Covert operations often prove crucial toward weakening enemy resistance, while also serving to boost morale in the ranks and sway public opinion. We tend to think of such secretive surgical strikes as the domain of elite U.S. Navy SEALs or Army Green Berets. But truth is, various American fighting forces have carried out similar missions since the birth of the republic. In this first-of-its-kind historical study author Benjamin Armstrong—an assistant professor of war studies and naval history at the U.S. Naval Academy in Annapolis, Md.—details early naval operations that set the precedent for future clandestine maneuvers.

Armstrong has edited two books on naval warfare and written numerous articles on naval history and national security.
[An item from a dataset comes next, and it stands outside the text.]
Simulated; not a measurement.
{"formula": "Cr3O(PO4)3", "space_group": "P2_1/m", "property": "band gap", "method": {"name": "HSE06, without phonons or spin–orbit coupling", "program": "dft", "known_error": "In our tests HSE06 and r²SCAN disagreed on which magnets are half-metals, as on Co₂MnSi and Co₂FeSi, and we have no test of one spin's gap against measurement."}, "notes": ["HSE06 exaggerates a metal's splitting of the spins, and can make a half-metal of one that really has no such gap, or no moments.", "The calculation keeps the crystal's symmetry, so it could miss a gap that needs orbitals or charges to order, or atoms to pair.", "The remaining notes are on the crystal's structure and ground state.", "r²SCAN+U can choose the wrong magnetic order, or give one to a crystal that really has none."], "caution": "The crystal's structure or ground state is in some doubt; see the notes after the results.", "values": {"band_gap_eV": 0.0, "gap_of_one_spin_eV": 4.45, "sizes_of_the_largest_moments_within_atomic_spheres_μB": {"Cr": 2.34, "O": 0.2}}, "structure": {"cell": {"a": 7.3, "b": 6.212, "c": 10.343, "beta": 99.59}, "sites": [["Cr", "2a", 0, 0, 0], ["Cr", "2e", 0.2304, 0.25, 0.5509], ["Cr", "2e", 0.6395, 0.25, 0.8093], ["P", "2e", 0.2621, 0.25, 0.2277], ["P", "2e", 0.2989, 0.25, 0.8738], ["P", "2e", 0.7859, 0.25, 0.5261], ["O", "2e", 0.0831, 0.25, 0.1182], ["O", "2e", 0.2012, 0.25, 0.3615], ["O", "2e", 0.347, 0.25, 0.7329], ["O", "2e", 0.5033, 0.25, 0.9472], ["O", "2e", 0.6654, 0.25, 0.6343], ["O", "2e", 0.8623, 0.25, 0.9065], ["O", "2e", 0.9915, 0.25, 0.5904], ["O", "4f", 0.1958, 0.0473, 0.9007], ["O", "4f", 0.2665, 0.5508, 0.5582], ["O", "4f", 0.3736, 0.0533, 0.2023]], "relaxed_in": "r²SCAN+U (U = 1 eV on Cr)", "starting_structure": "a calculated one from the Alexandria database"}, "ground_state": {"method": "r²SCAN+U", "program": "dft", "energy_above_hull_meV_per_atom": 72, "band_gap_eV": 0.0, "magnetic_order": "ferromagnetic"}, "notes_on_the_results": {"notes": ["It is a half-metal in HSE06: the minority spin has a gap of 4.45 eV, with the Fermi level about 0.9 eV above the gap's lower edge.", "In r²SCAN+U it is a half-metal too.", "The remaining notes are on the crystal's structure and ground state.", "The ground state's Fermi level lies about 0.9 eV below a gap of about 1.0 eV, with 4 holes between them for every 38 atoms.", "The crystal comes out as a metal with its U, which suits insulators: a U favours moments, and an order of charges or orbitals that would open a gap can be missed."]}, "run_times": {"this_property": ["HSE06 single point with band energies, 2 runs (38 atoms, 36 k-points, bands at 10 k-points, spin-polarised): 2.0 to 2.1 min each on 32 vCPUs (AMD EPYC).", "PBEsol+U single point, 6 runs (38 atoms, 8 k-points, spin-polarised): 20 to 27 s each on 4 vCPUs (AMD EPYC), summing to 2.5 min.", "PBEsol+U search for the lowest filling of the orbitals (38 atoms, 8 k-points, spin-polarised, light settings): 4.0 min on 4 vCPUs (AMD EPYC).", "Together these used 2.7 vCPU-hours."]}}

Drawing on original operational reports and sailors’ memoirs and diaries, the author here crafts a riveting account of how the nascent U.S. Navy stared down seemingly insurmountable odds to achieve success. The narrative focuses on several key episodes in American naval history, from John Paul Jones’ bold 1778 assault on Whitehaven, England, during the American Revolution, to Stephen Decatur’s 1803 burning of the frigate USS Philadelphia and the Marines’ 1805 assault on “the shores of Tripoli” during the First Barbary War, to naval engagements on the Great Lakes and in the Atlantic Ocean during the War of 1812, as well as other actions in the Caribbean and Sumatra. Armstrong provides a detailed and readable analysis of the operations, linking them to current tactics and operations as the United States pursues its ongoing global war on terror.

Small Boats and Daring Men is one of those rare books that combines scholarly discourse with exciting storytelling as it relates the birth of American sea power by military leaders short on resources but long on ingenuity.